Exercise details:
Use the text on the safety of the Audi Q5 to answer these questions.
(a) How many stars did Euro NCAP give the car for safety?
(b) How many airbags does every Q5 have?
(c) Which versions have full LED headlamps?

Extracted text:
※ ※ ※

As expected the crash testing experts at Euro NCAP awarded the Audi Q5 a full five-star safety score when it was assessed.

Among the safety highlights every Q5 benefits from are LED day-running lights and tail lamps, part-time Quattro all-wheel drive (full-time on the SQ5) , cruise control, autonomous emergency braking, a pop-up bonnet for enhanced pedestrian protection, automatic lights and wipers, two Isofix child seat-mounting points in the rear seats and six airbags.

What we’re disappointed about is how much of the plethora of cutting edge safety equipment remains on the extra-cost options list.

Although S Line and SQ5 versions have full LED headlamps, Audi’s matrix LED units are extras on all models – these ones shut down portions of light so as to not dazzle oncoming cars when the main beam is switched on.

It’s worth noting that automatic main beam lighting is also extra.

※ ※ ※

Provided data:
0.9222, 0.2719, 0.7365], ["O", 0.4783, 0.2403, 0.6684], ["O", 0.3977, 0.192, 0.8931], ["O", 0.4644, 0.9512, 0.8101], ["Al", 0.4702, 0.1817, 0.635], ["O", 0.2945, 0.0052, 0.7741], ["O", 0.6698, 0.1165, 0.6702], ["Ge", 0.4244, 0.7935, 0.7013], ["O", 0.9327, 0.1238, 0.6663], ["O", 0.8064, 0.8158, 0.8405], ["Ge", 0.6406, 0.5029, 0.6365], ["Al", 0.9996, 0.2348, 0.9433], ["O", 0.7981, 0.6534, 0.6237], ["O", 0.5328, 0.9875, 0.9623], ["Al", 0.0648, 0.5487, 0.9323]]}, "definitions": "The barrier for holes is the channel's valence edge less the insulator's, and that for electrons is the insulator's conduction edge less the channel's. By our own rule, the glass's valence edge passes over one filled level for every 20 anions, which in oxides usually puts it 0.2 to 0.7 eV under the highest, and with nitrogen can put it further. Its conduction edge passes over up to as many empty levels that are spread over fewer than ten atoms.", "run_times": ["r²SCAN and HSE06 on the channel's crystal (4 atoms): 11 s on 16 vCPUs (Intel Xeon).", "melt, quench and vibrations of the glass with PET-MAD, 6 runs (112 atoms): 2,410 to 2,509 s each on 4 vCPUs (AMD EPYC).", "r²SCAN relaxation of the glass in the DFT code, 6 runs (112 atoms): 117 to 485 s each on 16 vCPUs (AMD EPYC, Intel Xeon).", "levels of the glass in the DFT code, once with HSE06 and twice with dielectric-dependent PBE0, 6 runs (112 atoms): 287 to 1,444 s each on 16 vCPUs (AMD EPYC, Intel Xeon).", "melt and quench of the insulator on the channel with PET-MAD, 10 runs (303 atoms): 729 to 2,668 s each on 16 vCPUs (AMD EPYC, Intel Xeon).", "r²SCAN relaxation of the stack in the DFT code, 10 runs (393 atoms): 358 to 1,176 s each on 16 vCPUs (AMD EPYC, Intel Xeon)."]}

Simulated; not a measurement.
{"step": "Mo(CH3C(CH2)(CH3)N)((CH3)3CN)(N(CH3)2)2* → Mo((CH3)3CN)(N(CH3)2)2* + CH3C(CH2)(CH3)N*", "face": "hexagonal MoSi₂(10-11)", "about": "Part of a network of reactions for the thermal atomic layer deposition of MoSi2 on itself. The slab was cut from the crystal at rev-vdW-DF2's lattice (a = 4.612, c = 6.600 Å), and is 6.8 Å thick, with its lowest 45% of atoms held and Si outermost. In rev-vdW-DF2 it had the lowest surface energy, by only 0.7%, of 24 endings of 6 low-index faces that aren't polar, each in its smallest cell, at chemical potentials midway between those of the film's equilibria with its two neighbouring solids. In rev-vdW-DF2's tests of this slab with Cl, CO and an adatom, a finer k-mesh than the energies' moved an energy of adsorption by up to 0.02 eV (1.5%), a wider cell (where the site was the same) by 0.02 eV (1.3%), and more held layers by 0.03 eV (2.0%), where the percentages are of those energies' mean size. The solid MoSi2 of a cycle's reactions is the usual form, against which this one's static energy is +0.028 eV an atom in rev-vdW-DF2. The film is taken to be this form of the crystal, though it may grow in another, or be amorphous.", "method": "Plane-wave PAW DFT in our DFT code. rev-vdW-DF2 made the structures and vibrations, from starts that learned potentials proposed, and r²SCAN+rVV10, optB88-vdW and RPBE are single points on those structures. optB88-vdW is close kin to rev-vdW-DF2, so their agreement shows little, and RPBE has no dispersion, so it binds large fragments too weakly. A star marks what is adsorbed. Each fragment is alone in its cell on a clean face, where a film that grows is crowded and rough. Energies are electronic, with no zero-point energy unless they say so. The slab is Mo30Si70, with its lowest 45 atoms held, in a cell of 1.78 nm² by 25 Å, with a dipole correction. Its k-mesh is 2×2 shifted for structures and 2×2 shifted for energies, which are extrapolated from a Gaussian smearing of 0.2 eV. Each energy had a search for lower electronic states. rev-vdW-DF2's also tested for a magnet, and the other methods have spin only where it found one. Reactants and products are each at their lowest found, and apart, from runs that aren't among those timed here. Atoms count as bonded within 1.22 times the sum of their covalent radii plus 0.1 Å, and hollows of different stacking aren't told apart.", "search": "The learned potential PET-MAD began 36 scans and 80 guesses with the bonds half made, and refined the lowest, which it also tried at 24 other places. Another learned potential climbed from 32 copies of the lowest tops. DFT tried 1 of the lowest paths, and a lower one may exist. Moves between sites and conformers are taken to be faster than the step. One calculator jumped between all these structures, which is the likely cause of any warning on its trajectory's energy.", "known_errors": ["Against 15 barriers of small molecules on Ru, Rh, Ir and NiAl, derived from measurements (three are those of functionals that match molecular beams, one of them RPBE), the mean absolute error was 0.41 eV (46% of the mean size) in rev-vdW-DF2, 0.50 (55%) in r²SCAN+rVV10, 0.35 (39%) in optB88-vdW and 0.16 (18%) in RPBE. On average rev-vdW-DF2 put the 7 from the gas 0.56 eV (77%) too low, the 5 splittings on the surface 0.29 eV (31%) too low and the 3 recombinations 0.28 eV (22%) too high. In rev-vdW-DF2, 29 differences between them of over 0.2 eV (0.87 on average) were 58% off, and 86% had the right sign. So rev-vdW-DF2 missed our pass mark (0.2 eV and 25%, with differences under 50% off and 85% right in sign). RPBE met it. Trends between faces are barely tested. No measured case had a halogen, a precursor or a large ligand, or was on Mo or a silicide.", "In all 26 whole reactions that were checked against tabulated enthalpies (of metal halides, carbonyls and RuO₄), all four methods put the way from the gaseous precursor to the film too far uphill, by a mean 1.6 to 1.9 eV a molecule (47% to 57% of the mean size). Their spread doesn't show this error, and how it's shared among the steps is unknown.", "A random 162 steps were searched again on PET-MAD alone, about three times as hard and from another seed. In rev-vdW-DF2 its top was over 0.1 eV lower (about 14% of a typical barrier) in 24, and that much higher in 11. Only 10 of the lower ones were converged saddles that lead to the products, and those were at most 0.5 eV lower.", "As a test of the program alone, VASP made r²SCAN+rVV10 single points on the same structures for 83 steps of smaller fragments without spin. Its barriers differed from our DFT code's by a mean 0.003 eV (0.5% of their mean size), and by at most 0.01."], "outcome": "The top is a saddle that was converged on DFT's forces, with a negative curvature along its mode. DFT relaxations from its two sides gave the structures before and after it.", "top_above_the_reactants_eV": {"rev-vdW-DF2": 0.96, "r²SCAN+rVV10": 1.17, "optB88-vdW": 0.85, "RPBE": 0.14, "range": "1.03 eV, 132% of their mean size (0.32 eV without RPBE)"}, "reaction_energy_eV": {"rev-vdW-DF2": -0.64, "r²SCAN+rVV10": -0.7, "optB88-vdW": -0.6, "RPBE": -1.2, "range": "0.60 eV, 76% of their mean size (0.10 eV without RPBE)", "signs": "agree"}, "rates": {"about": "By transition-state theory, at kT/h over the highest in free energy of the top and the two sides, with no tunnelling, diffusion or count of equivalent paths. Where two fragments meet, a constant is per site, and is to be multiplied by both coverages. The adsorbate's atoms vibrate harmonically on a rigid slab, with imaginary modes and those under 50 cm⁻¹ raised to that, which understates the entropy of what is loosely bound.", "°C": [200, 300, 400], "forward": {"rev-vdW-DF2_zero_point_change_to_the_top_eV": -0.05, "rev-vdW-DF2_prefactor_over_the_top_at_300_°C_per_s": "1.1e+14", "log10_rate_constant_per_s": {"rev-vdW-DF2": [4.2, 6.0, 7.3], "r²SCAN+rVV10": [2.0, 4.1, 5.7], "optB88-vdW": [5.4, 7.0, 8.1], "RPBE": [12.9, 13.1, 13.1], "range": [10.9, 9.0, 7.4], "range_without_RPBE": [3.4, 2.9, 2.4]}}, "backward": {"rev-vdW-DF2_zero_point_change_to_the_top_eV": -0.03, "rev-vdW-DF2_prefactor_over_the_top_at_300_°C_per_s": "1.5e+13", "log10_rate_constant_per_s": {"rev-vdW-DF2": [-3.6, -0.6, 1.5], "r²SCAN+rVV10": [-6.5, -3.1, -0.6], "optB88-vdW": [-2.0, 0.7, 2.6], "RPBE": [-0.9, 1.5, 3.1], "range": [5.6, 4.6, 3.7], "range_without_RPBE": [4.5, 3.8, 3.2]}}}, "in_rev-vdW-DF2": {"apart": {"Mo(CH3C(CH2)(CH3)N)((CH3)3CN)(N(CH3)2)2*": "Mo to 1 Mo and 3 Si; C to 1 Si; H to 1 Mo; N to 1 Mo and 1 Si; N to 1 Si (×2)", "Mo((CH3)3CN)(N(CH3)2)2*": "Mo to 1 Mo and 4 Si; N to 1 Si (×2)", "CH3C(CH2)(CH3)N*": "C to 1 Si; N to 1 Mo and 1 Si"}, "along_the_path": {"before": {"eV_against_the_top_on_the_structures_mesh": -0.68, "parting_Mo1–N14_Å": 2.23, "bonded": "Mo to 1 Mo and 2 Si; C to 1 Si; H to 1 Mo; N to 1 Mo and 1 Si; N to 1 Si"}, "top": {"eV_against_the_top_on_the_structures_mesh": 0.0, "parting_Mo1–N14_Å": 3.88, "bonded": "Mo to 2 Si; C to 1 Si; N to 1 Mo and 1 Si; N to 1 Si"}, "after": {"eV_against_the_top_on_the_structures_mesh": -0.03, "parting_Mo1–N14_Å": 4.24, "bonded": "Mo to 2 Si; C to 1 Si; N to 1 Mo and 1 Si; N to 1 Si"}}, "at_the_top": {"bonds_to_the_slab_Å": {"Mo1–Si(s)": [2.55, 2.65], "C2–Si(s)": [1.94], "N14–Si(s)": [1.75], "N14–Mo(s)": [2.1], "N33–Si(s)": [1.92]}, "own_bonds_Å": {"C2–C5": 1.57, "C5–C6": 1.54, "C5–C10": 1.53, "C5–N14": 1.5, "C15–C19": 1.53, "C19–C20": 1.54, "C19–C24": 1.54, "Mo1–N28": 1.73, "C19–N28": 1.46, "Mo1–N33": 2.16, "C29–N33": 1.48, "N33–C34": 1.48, "Mo1–N42": 1.99, "C38–N42": 1.45, "N42–C43": 1.46}, "bader_charge_e": -1.77, "bader_charges_e": {"Mo1": 1.5, "C2": -0.64, "C5": 0.35, "C6": 0.0, "C10": 0.02, "N14": -1.49, "C15": 0.02, "C19": 0.37, "C20": 0.03, "C24": 0.01, "N28": -0.98, "C29": 0.29, "N33": -1.31, "C34": 0.3, "C38": 0.32, "N42": -1.07, "C43": 0.33}, "work_function_eV": {"clean": 5.08, "with_it": 3.69}, "d_band_centre_of_the_bonded_atoms_when_clean_eV": -0.1, "largest_move_of_a_slab_atom_Å": 0.45, "wavenumbers_cm-1": "29 43 53 63 73 87 94 110 120 129 132 144 168 172 179 188 191 199 215 229 232 248 253 260 275 278 280 286 296 301 309 314 321 329 348 352 365 388 433 440 478 495 497 514 537 565 612 644 681 779 787 871 885 896 899 902 926 933 935 981 1005 1008 1012 1021 1037 1051 1066 1091 1098 1112 1123 1129 1129 1144 1158 1175 1190 1194 1201 1214 1218 1327 1336 1337 1347 1368 1379 1382 1382 1399 1405 1406 1407 1415 1415 1417 1420 1423 1427 1430 1434 1436 1438 1440 1440 1443 1445 1449 1462 2863 2878 2902 2908 2910 2913 2915 2919 2920 2936 2938 2941 2967 2971 2977 2979 2986 2993 2997 3007 3011 3016 3017 3018 3019 3025 3035 3044 3060", "structure_Å": "Mo1 0.00 0.00 2.13; C2 5.74 1.02 1.30; H3 6.48 0.70 2.05; H4 5.76 2.12 1.30; C5 4.32 0.50 1.71; C6 4.51 -0.65 2.71; H7 3.54 -1.10 2.95; H8 5.17 -1.44 2.31; H9 4.98 -0.28 3.64; C10 3.55 1.62 2.42; H11 2.58 1.25 2.77; H12 4.13 1.98 3.28; H13 3.38 2.47 1.74; N14 3.54 -0.03 0.55; C15 -2.02 3.16 3.36; H16 -2.28 3.13 2.29; H17 -2.69 2.48 3.92; H18 -2.19 4.19 3.72; C19 -0.55 2.78 3.57; C20 -0.20 2.75 5.06; H21 0.86 2.51 5.22; H22 -0.40 3.74 5.50; H23 -0.82 2.01 5.59; C24 0.37 3.76 2.82; H25 0.15 3.77 1.75; H26 1.42 3.50 2.97; H27 0.20 4.78 3.21; N28 -0.32 1.44 3.04; C29 -2.00 -2.34 2.45; H30 -1.28 -2.97 1.92; H31 -3.01 -2.74 2.25; H32 -1.81 -2.36 3.53; N33 -1.93 -0.95 1.95; C34 -3.07 -0.16 2.48; H35 -3.05 0.85 2.06; H36 -4.01 -0.65 2.19; H37 -3.00 -0.10 3.58; C38 1.22 -2.70 3.06; H39 0.90 -3.00 2.06; H40 2.29 -2.97 3.18; H41 0.64 -3.29 3.80; N42 1.01 -1.28 3.28; C43 1.36 -0.93 4.65; H44 1.24 0.15 4.83; H45 2.41 -1.20 4.87; H46 0.73 -1.48 5.37; Si(s) -1.53 -0.72 0.09; Si(s) -0.02 1.43 0.02; Si(s) 6.42 0.45 -0.43; Mo(s) 2.36 0.68 -1.05; Si(s) 4.10 -1.58 -0.02"}}, "notes": ["Whatever has over nine atoms other than H is in a wider cell than the rest. Each energy is taken against its own cell's clean slab."], "doubts": ["Some of these results are doubtful; see the notes after them."], "notes_on_the_results": {"doubts": ["On a rigid slab the saddle has no imaginary mode, so its lowest one is left out of the rates.", "The minimum just after the top is shallow, and lies 1.57 eV above the products apart. The way on from there wasn't followed, so the barrier may be too low."]}, "run_times": ["a search for a fragment's poses with the learned potential PET-MAD (146 atoms): 2,693 s on 16 vCPUs (Intel Xeon).", "a search for a step's saddles with the learned potential PET-MAD (146 atoms): 5,838 s on 16 vCPUs (AMD EPYC).", "rev-vdW-DF2 search for a saddle and its ends in our DFT code, with the learned potential PET-MAD choosing the steps, 2 runs (146 atoms): 700 to 1,606 s each on 16 vCPUs (AMD EPYC, Intel Xeon).", "rev-vdW-DF2 relaxation of a slab in our DFT code (100 atoms): 159 s on 16 vCPUs (Intel Xeon).", "rev-vdW-DF2 single point on a slab in our DFT code, with a search for lower electronic states, 3 runs (100 to 146 atoms): 22 to 263 s each on 16 vCPUs (AMD EPYC).", "r²SCAN+rVV10 single point on a slab in our DFT code, with a search for lower electronic states, 2 runs (100 to 146 atoms): 117 to 151 s each on 16 vCPUs (AMD EPYC).", "optB88-vdW single point on a slab in our DFT code, with a search for lower electronic states, 2 runs (100 to 146 atoms): 34 to 59 s each on 16 vCPUs (AMD EPYC).", "RPBE single point on a slab in our DFT code, with a search for lower electronic states, 2 runs (100 to 146 atoms): 27 to 33 s each on 16 vCPUs (AMD EPYC).", "searches for saddles and their ends with a learned potential, and not DFT (146 atoms): 37 s on one shared H100.", "rev-vdW-DF2 force constants of an adsorbate by finite differences in our DFT code, 8 runs (146 atoms): 872 to 2,246 s each on 16 vCPUs (AMD EPYC, Intel Xeon)."]}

※ ※ ※

Answer space:
(a) Five
(b) Six
(c) The S Line and SQ5 versions